Yes, alas the mutual fund industry has been waging war on anything that resembles market timing with various types of excessive trading policies. As the large mutual fund companies also dominate employee retirement plan administration, a recent survey shows that over 70% of such plans have policies in place designed to curb frequent trading. Many firms such as Fidelity, Merrill Lynch, Schwab, and Vanguard to name a few, also want to restrict trading of their mutual funds outside of employer sponsored retirement plans, through means such as short-term redemption fees. You should make sure you understand your plan's policies.

To quote Fidelity, a leader in the fight to reduce trading freedom, "The policies implemented to control disruptive trading are intended to protect the long-term best interest of the majority of those investors from the potential negative effects of the smaller number of investors who trade disruptively." Yet, the only proven adverse impact of more frequent trading is increasing expenses (such as trading commissions), and fund families such as ProFunds and Rydex have long demonstrated that funds can be designed and operated effectively for active trading.

The policies, monitoring and enforcement differ from plan to plan.
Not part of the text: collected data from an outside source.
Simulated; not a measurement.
{"formula": "K3Cr(O2)4", "space_group": "I-42m", "property": "refractive index and optical absorption", "method": {"name": "r²SCAN by independent particles, moved to HSE06's gap, without excitons, local fields, phonons or spin–orbit coupling", "program": "dft", "known_error": "We have no test on magnets, and in our tests on 54 other crystals with direct gaps over 1.2 eV, it missed the refractive index measured below the gap by 3% on average."}, "notes": ["In a magnet one shift for all transitions is crude, and those within an ion's own shell, which colour many such crystals, are missing.", "The onsets share the error of HSE06's gap. In our tests on 44 magnetic insulators of 3d metals, HSE06 missed the measured gap, mostly an edge of absorption, by 0.7 eV on average, and was usually too wide.", "Coordinates of k are in the reciprocal axes of the conventional cell.", "The remaining notes are on the crystal's structure and ground state.", "r²SCAN can choose the wrong magnetic order, or give one to a crystal that really has none."], "caution": "The crystal's structure or ground state is in some doubt; see the notes after the results.", "values": {"refractive_index_at_long_wavelengths": 1.77, "electronic_permittivity": 3.12, "refractive_index_at_589_nm": 1.81, "refractive_index_at_589_nm_by_polarisation": {"across c": 1.8, "along c": 1.83}, "birefringence_at_long_wavelengths": 0.036, "birefringence_at_589_nm": 0.032, "abbe_number": 25, "onset_of_direct_absorption_at_1_per_μm_eV": 4.0, "onset_above_band_gap_eV": 0.07, "onset_of_direct_absorption_at_10_per_μm_eV": 4.31, "direct_absorption_at_589_nm_per_μm": 0, "efficiency_of_an_ideal_solar_cell_0.5_μm_thick_by_direct_absorption_percent": 0.0}, "measured": ["Measured: refractive index 1.774 (powder, at 589 nm, in the basal plane, grain immersion in white light).", "Measured: refractive index 1.73 (powder, at 589 nm, along c, grain immersion in white light)."], "structure": {"cell": {"a": 6.698, "c": 7.547}, "sites": [["K", "2a", 0, 0, 0], ["K", "4d", 0, 0.5, 0.25], ["Cr", "2b", 0, 0, 0.5], ["O", "8i", 0.1335, 0.1335, 0.3183], ["O", "8i", 0.2055, 0.2055, 0.485]], "relaxed_in": "r²SCAN", "starting_structure": "a measured one from the Crystallography Open Database"}, "ground_state": {"method": "r²SCAN", "program": "dft", "energy_above_hull_meV_per_atom": 220, "magnetic_order": "ferromagnetic", "kind_of_order_is_decided_in_this_method": false}, "notes_on_the_results": {"notes": ["Every transition is moved up by 1.41 eV, which makes the least direct gap 3.94 eV, as in HSE06. That is also its band gap.", "The transition across r²SCAN's least direct gap, at the zone-boundary point k = (0.5, 0.5, 0), is weak: its Kane energy 2|p|²/m is 0.01 eV, as a mean over polarisations (0.02 across c and 0.00 along c). The first transition at that point whose mean Kane energy is 1 eV or more lies 2.24 eV higher.", "Some polarisation reaches 1 per μm at 3.99 eV, and at 4.09 eV all of them do, a spread of 0.10 eV. By axis, it is first reached at 3.99 eV across c and 4.09 eV along c.", "Up to 11 eV, the mean ε₂, smoothed by 0.1 eV, has 9 peaks, of which the lowest in energy and the most prominent are 1.7 at 4.4 eV, 5.0 at 6.1 eV, 7.1 at 6.8 eV and 3.5 at 10.2 eV.", "The remaining notes are on the crystal's structure and ground state.", "The magnetic order is undecided, since the lowest states are too close to rank with confidence.", "The gap depends on the order: in r²SCAN and on the same k-points, another state, with opposed spins and no net moment, has a gap that is 0.07 eV wider.", "Without a U, the gap in r²SCAN of a compound with moments on an open d shell can be several times too narrow."]}, "run_times": {"this_property": ["HSE06 single point with band energies (12 atoms, 45 k-points, bands at 4 k-points, spin-polarised): 34 s on 16 vCPUs (AMD EPYC).", "r²SCAN single point with independent-particle optics (12 atoms, 6×6×6 k-mesh, 87 bands, k·p interpolation between the k-points, spin-polarised): 82 s on 4 vCPUs (AMD EPYC).", "r²SCAN single point with independent-particle optics (12 atoms, 6×6×6 k-mesh, 1 k-point for the optics, 25 empty bands, spin-polarised): 35 s on 4 vCPUs (AMD EPYC).", "Together these used 17 vCPU-minutes."]}}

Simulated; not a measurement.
{"formula": "K2Pt(OH)6", "space_group": "P-3", "property": "refractive index and optical absorption", "method": {"name": "r²SCAN+rVV10 by independent particles, moved to HSE06's gap, without excitons, local fields, phonons or spin–orbit coupling", "program": "dft", "known_error": "In our tests on 54 crystals with direct gaps over 1.2 eV, it missed the refractive index measured below the gap by 3% on average, while Abbe numbers were about a quarter too high, and absorption near the edge was often only half the measured."}, "notes": ["Local fields would lower the index and the absorption most for light polarised perpendicular to its layers. In our tests on four layered semiconductors, that index less the one within the layers was 0.2 to 0.6 too high, so a large birefringence may be half the real one, and a small one many times too small or of the wrong sign. If p, d or f levels of Pt form a band edge, spin–orbit coupling mixes them, which can brighten a weak or forbidden transition, though not one that parity forbids.", "If this gap lies between the filled and the empty d levels of Pt, excitations within that shell can absorb light far below it.", "The onsets share the error of HSE06's gap. We have no test on such crystals, and in our tests on nine compounds of Pd, Pt or Ir without moments, none an oxide, fluoride or chloride, HSE06 missed the measured gap by 0.3 eV on average, either way.", "The remaining notes are on the crystal's structure and ground state.", "In our tests on compounds of Rh, Ir, Pd, Pt or Au with oxygen or a halogen, the gap in r²SCAN+rVV10 was typically 30 to 50% narrower than HSE06's, which may itself be too wide."], "structure": {"cell": {"a": 6.273, "c": 4.528}, "sites": [["K", "2d", "1/3", "2/3", 0.1481], ["Pt", "1a", 0, 0, 0], ["O", "6g", 0.0762, 0.2976, 0.7497], ["H", "6g", 0.1124, 0.8134, 0.5966]], "relaxed_in": "r²SCAN+rVV10", "starting_structure": "a calculated one, made by putting other elements into a structure from the Materials Project or the Crystallography Open Database and relaxing it with the learned potential PET-OMat"}, "values": {"refractive_index_at_long_wavelengths": 1.74, "electronic_permittivity": 3.01, "refractive_index_at_589_nm": 1.76, "refractive_index_at_589_nm_by_polarisation": {"across c": 1.75, "along c": 1.8}, "birefringence_at_long_wavelengths": 0.046, "birefringence_at_589_nm": 0.05, "abbe_number": 38, "onset_of_direct_absorption_at_1_per_μm_eV": 4.88, "onset_above_band_gap_eV": 0.34, "onset_of_direct_absorption_at_10_per_μm_eV": 5.06, "direct_absorption_at_589_nm_per_μm": 0, "efficiency_of_an_ideal_solar_cell_0.5_μm_thick_by_direct_absorption_percent": 0.0}, "ground_state": {"method": "r²SCAN+rVV10", "program": "dft", "energy_above_hull_meV_per_atom": 18, "magnetic_order": "none"}, "notes_on_the_results": {"notes": ["Every transition is moved up by 1.45 eV, which makes the least direct gap 4.55 eV, as in HSE06. That is also its band gap, to within 0.02 eV.", "The transition across r²SCAN+rVV10's least direct gap, at L, is forbidden or nearly so: its Kane energy 2|p|²/m is under 0.01 eV. The first transition at that point whose mean Kane energy is 1 eV or more lies 2.33 eV higher.", "Direct absorption that is under 1 per μm, but can still matter in a thick piece, begins at the least direct gap of 4.55 eV.", "The polarisations' onsets lie close together: their spread, from where one reaches 1 per μm to where all do, is 0.03 eV.", "Up to 12 eV, the mean ε₂, smoothed by 0.1 eV, has peaks of 0.70 at 5.1 eV, 5.7 at 7.8 eV and 2.3 at 11.1 eV.", "The remaining notes are on the crystal's structure and ground state.", "The crystal lies 18 meV per atom above another structure of this formula, one from OQMD in space group R-3."]}, "run_times": {"this_property": ["HSE06 single point with band energies (15 atoms, 36 k-points, bands at 3 k-points): 10 s on 16 vCPUs (AMD EPYC).", "r²SCAN+rVV10 single point with independent-particle optics (15 atoms, 150 k-points, 82 bands, k·p interpolation between the k-points): 25 s on 4 vCPUs (AMD EPYC).", "r²SCAN+rVV10 single point with independent-particle optics (15 atoms, 150 k-points, 1 k-point for the optics, 27 empty bands): 14 s on 4 vCPUs (AMD EPYC).", "Together these used 5.3 vCPU-minutes."]}}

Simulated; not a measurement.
{"formula": "Cs2PoO3", "space_group": "P321", "property": "refractive index and optical absorption", "method": {"name": "r²SCAN+rVV10 by independent particles, moved to HSE06's gap, without excitons, local fields, phonons or spin–orbit coupling", "program": "dft", "known_error": "In our tests on 54 crystals with direct gaps over 1.2 eV, it missed the refractive index measured below the gap by 3% on average, while Abbe numbers were about a quarter too high, and absorption near the edge was often only half the measured."}, "notes": ["If p, d or f levels of Po form a band edge, spin–orbit coupling mixes them, which can brighten a weak or forbidden transition, though not one that parity forbids.", "Coordinates of k are in the reciprocal axes of the conventional cell.", "The remaining notes are on the crystal's structure and ground state.", "Nearly all the compounds of Po from which the hull is built are copies of like elements' compounds, so a missing competing phase is likelier than usual."], "caution": "Some of these results are doubtful; see the notes after them.", "values": {"refractive_index_at_long_wavelengths": 1.82, "electronic_permittivity": 3.3, "refractive_index_at_589_nm": 1.86, "refractive_index_at_589_nm_by_polarisation": {"across c": 1.89, "along c": 1.8}, "birefringence_at_long_wavelengths": 0.084, "birefringence_at_589_nm": 0.096, "abbe_number": 27, "onset_of_direct_absorption_at_1_per_μm_eV": 4.64, "onset_above_band_gap_eV": 0.22, "onset_of_direct_absorption_at_10_per_μm_eV": 4.74, "direct_absorption_at_589_nm_per_μm": 0, "efficiency_of_an_ideal_solar_cell_0.5_μm_thick_by_direct_absorption_percent": 0.0}, "structure": {"cell": {"a": 6.795, "c": 7.779}, "sites": [["Cs", "1a", 0, 0, 0], ["Cs", "1b", 0, 0, 0.5], ["Cs", "2d", "1/3", "2/3", 0.1156], ["Po", "2d", "1/3", "2/3", 0.6367], ["O", "6g", 0.1121, 0.3875, 0.757]], "relaxed_in": "r²SCAN+rVV10", "starting_structure": "a guess, made by putting other elements into another crystal's structure, with its cell estimated from like compounds, by learned potentials and a fit to DFT's volumes"}, "ground_state": {"method": "r²SCAN+rVV10", "program": "dft", "energy_above_hull_meV_per_atom": 0, "magnetic_order": "none"}, "notes_on_the_results": {"notes": ["Every transition is moved up by 0.89 eV, which makes the least direct gap 4.63 eV, as in HSE06. The band gap in HSE06 is 4.42 eV, and without phonons nothing is absorbed between the two.", "The transition across r²SCAN+rVV10's least direct gap, at a point near k = (0.33, 0.33, 0.13), is weak: its Kane energy 2|p|²/m is 0.08 eV, as a mean over polarisations (0.12 across c and 0.00 along c). The first transition at that point whose mean Kane energy is 1 eV or more lies 1.73 eV higher.", "The polarisations' onsets lie close together: their spread, from where one reaches 1 per μm to where all do, is 0.08 eV.", "Up to 12 eV, the mean ε₂, smoothed by 0.1 eV, has peaks of 2.2 at 5.1 eV, 3.2 at 6.3 eV, 4.0 at 7.7 eV and 3.4 at 8.2 eV.", "Spin–orbit coupling, which is left out, narrows the least direct gap by 0.14 eV, and may move the onsets by as much.", "The onsets share the error of HSE06's gap. In our tests on crystals other than halides to which it gave 4 to 6 eV, HSE06 missed 14 measured band gaps by 0.4 eV on average, nearly always too narrow, and 28 edges of absorption by as much, either way.", "The remaining notes are on the crystal's structure and ground state.", "Spin–orbit coupling narrows the gap in r²SCAN+rVV10 little, if at all. In our tests on such compounds of Pb, Bi or Po, that gap was typically 20 to 30% narrower than HSE06's, which may itself be too wide."]}, "run_times": {"this_property": ["HSE06 single point with band energies (12 atoms, 18 k-points, bands at 4 k-points): 32 s on 16 vCPUs (AMD EPYC).", "r²SCAN+rVV10 single point with independent-particle optics, 2 runs (12 atoms, 4×4×4 k-mesh): 39 s (1 k-point for the optics, 29 empty bands) and 5.1 min (57 empty bands, k·p interpolation between the k-points) on 4 vCPUs (AMD EPYC).", "Together these used 32 vCPU-minutes."]}}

Definitions also vary but they often start with the concept of "roundtrips", the action of going in and out of a fund within 30-days. Some impose a maximum of one roundtrip per fund per 90-day period, others a maximum of four roundtrips on any fund within a 12-months period. Actions taken in the case of policy violation goes from warning letters to outright rejection of purchases or trades that they feel are not allowed.

One thing to remember is that such policies cannot restrict your ability to withdraw from your account or to sell out of the funds. They can only affect your ability to re-purchase mutual funds for some period or time.

Over our history, our Trend Timing system has issued sufficiently few signals to stay mostly clear of most excessive trading definitions. The two recent whipsaws have placed some of us either on notice or in temporary jeopardy. If the retirement plan you have issues with is with your current employer you are pretty much stuck with no alternatives and you will have to live with whatever policies they throw at you. Still, remember that over the long term, even a partial "long only" strategy will beat buy and hold.

If the retirement plan in question was established with a former employer, you need to inquire about transferring out, such as the ability to rollover a 401(k) or 403(b) plan, to a brokerage house which offers alternative investment choices and fewer restrictions on trades.